The Grand Fusion is the final step of the DREAMS Research Pipeline. It merges all extracted features into a single Master Manifest and synchronizes high-dimensional vectors to match the sorted manifest.

Overview¶

This phase performs three critical actions:

Relational Join: Merges metadata, emotion scores, temporal features, and place IDs into a single dataframe.
Vector Alignment: Re-orders image and text vectors to match the sorted order of the master manifest.
Normalization: Ensures all features are in the correct format (e.g., categorical place IDs).

Input Files¶

File	Description	Source
`data/raw/metadata.json`	Original memory records	Phase 1
`data/processed/emotion_scores.csv`	Valence, arousal, and discrete emotions	Phase 2C
`data/processed/temporal_features.csv`	Circadian and longitudinal features	Phase 2D
`data/processed/place_ids.csv`	Clustered location IDs	Phase 2E
`data/processed/image_embeddings.npy`	CLIP image vectors (N, 512)	Phase 2A
`data/processed/text_embeddings.npy`	S-BERT text vectors (N, 384)	Phase 2B

Execution¶

To run the Grand Fusion:

source venv/bin/activate
pip install pandas pyarrow
python pipeline/create_master_manifest.py

Outputs¶

1. Master Manifest¶

Path: data/processed/master_manifest.parquet

A Parquet file containing the unified dataset.
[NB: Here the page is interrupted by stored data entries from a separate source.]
When the surface reaction AlI* + H* = Al* + HI* on the Al/Co-terminated (110) facet of CoAl is calculated with optB88-vdW//rev-vdW-DF2 (remark: this method puts whole depositions too far uphill), the reaction energy for separately adsorbed reactants and products is 2.13 eV.
We ran a collision-limit estimate on PBE0-D3(BJ) on the gas-phase reaction BH2Br → BHBr + H (remark: not checked against measurements) and found that its log10 of an upper bound on the high-pressure rate constant in s⁻¹ at 200 °C is -29.3, its log10 of an upper bound on the high-pressure rate constant in s⁻¹ at 300 °C is -21.2 and its log10 of an upper bound on the high-pressure rate constant in s⁻¹ at 400 °C is -15.5.
When the V_O+H complex in a-InZnO with In:Zn = 1:3 (q = -1, H–Zn = 1.65 and 1.68 Å, nearest O at 2.53 Å from H) is calculated with DFT-r2SCAN (remark: a learned potential made the glass; this method's wavenumbers just missed their lab check), the highest hydrogen mode frequency, harmonic is 1646 cm-1 and the net Bader charge of H is -0.44 e.
We ran DFT-r2SCAN on an O atom (bonded to 4 In at 2.16 to 2.22 Å) in amorphous indium gallium zinc oxide with an atomic ratio of In:Ga:Zn = 2:1:1 (defect-free quenched configuration #3) (remark: such values missed their lab check; a learned potential made the glass) and found that its nuclear quadrupole coupling constant C_Q of ¹⁷O is -1.22 MHz and its ηQ is 0.56.
When electron-impact ion-pair formation from gas-phase MnOCl₂ giving MnCl₂⁺ and O⁻ is calculated with r2SCAN-D4//ωB97X-D3(BJ) (remark: not checked against measurements), the thermodynamic threshold energy at 0 K is 12.04 eV.
When the reaction [C4H10O3Si]H* + MoCl5 → [C4H10O3Si]MoCl4* + HCl at a full inhibitor layer of butyltrihydroxysilane (bound by Si(nBu)(OH)3 → SiC4H11O3* + ½ H2; 5.6 per nm²) on TiN (100), bare (supercell area of 1.78 nm²) is calculated with r2SCAN+rVV10 (remark: not checked against measurements; from a constrained structure, not a true saddle; the adsorbed precursor is ionized, so this holds only at about one per cell), the activation barrier relative to the adsorbed state is 5.17 eV.
We ran HSE06 on r2SCAN geometries on a Zn atom (neighbours O at 1.90, 1.95 and 2.09 Å; nearest metal Zn at 2.66 Å; 1.29 Å from the defect) with the most spin in its sphere at an O vacancy (charge +1; the missing O was bonded to 1 In and 3 Zn; nearest metals Zn at 1.3 Å, Zn at 1.7 Å, Zn at 2.3 Å, In at 2.6 Å and Zn at 3.3 Å) in amorphous In-Zn oxide (In:Zn = 1:5) (remark: not checked against measurements; a learned potential made the glass; it may ionize in a larger cell; the isotropic part lacks core polarization; this form is never the stable one in HSE06) and found that its a_iso(⁶⁷Zn) is 276 MHz, its zinc-67 principal hyperfine parameter A of smallest magnitude is 265 MHz, its intermediate-magnitude ⁶⁷Zn A-tensor principal component is 268 MHz and its ⁶⁷Zn HFC tensor principal value of greatest magnitude is 295 MHz.
When Sn_Rh at the (111) CTB in rhodium (Rh) (space group Fm-3m, no. 225) is calculated with DFT-r2SCAN (remark: this method missed its lab check), the Δγ per 1% of sites (dilute random solution estimate) is -3.7 mJ/m².
We ran ωB97M-V//ωB97X-D3(BJ) on gaseous MnO2F (name: fluorodioxomanganese) (remark: a ground state's spin is unsure) and found that its spin degeneracy of the electronic ground state is 3.
When gaseous P(OH) is calculated with PBE0-D3(BJ), the coordination bond length P-O, central atom to ligand is 1.636 angstrom, the central P atomic charge from intrinsic atomic orbitals is 0.34 e and the Q_Bader of the central P is 0.73 e.
We ran a collision-limit estimate on r2SCAN-D4//PBE0-D3(BJ) on the gas-phase reaction AsH2(NEt2) → AsH2 + NEt2 (remark: not checked against measurements) and found that its log10 of an upper bound on the high-pressure rate constant in s⁻¹ at 200 °C is -2.4, its log10 of an upper bound on the high-pressure rate constant in s⁻¹ at 300 °C is 1.2 and its log10 of an upper bound on the high-pressure rate constant in s⁻¹ at 400 °C is 3.8.
When the reaction MoCl5 → MoCl5* (between the inhibitors) at a full inhibitor layer of trimethoxy(propyl)silane (bound by Si(nPr)(OMe)3 → SiC6H15O3* + ½ H2; 1.8 per nm²) on bare platinum(111) (supercell area of 1.67 nm²) is calculated with rev-vdW-DF2//r2SCAN+rVV10 (remark: not checked against measurements; the adsorbed precursor is ionized, so this holds only at about one per cell; the inhibitors move aside, over an unknown barrier; the top may be a constrained point on the way into the layer), the activation barrier relative to the adsorbed state is 0.39 eV.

Key columns include:

id: Unique record identifier (Primary Key)
timestamp: ISO-8601 UTC timestamp
valence, arousal: Emotional dimensions (0-1)
joy, sadness, etc.: Discrete emotion probabilities
sin_hour, cos_hour: Circadian time encoding
place_id: Categorical location cluster ID

2. Synchronized Vectors¶

Paths: - data/processed/final_image_vectors.npy - data/processed/final_text_vectors.npy

These are numpy arrays where the vector at index i corresponds exactly to the record at row i in the Master Manifest.

Verification¶

To verify that the manifest and vectors are perfectly aligned:

python pipeline/verify_alignment.py

This script checks: 1. Length Consistency: len(df) == len(img_vecs) == len(txt_vecs) 2. Semantic Sanity: Performs a cosine similarity check on the first record to ensure the text vector matches its caption.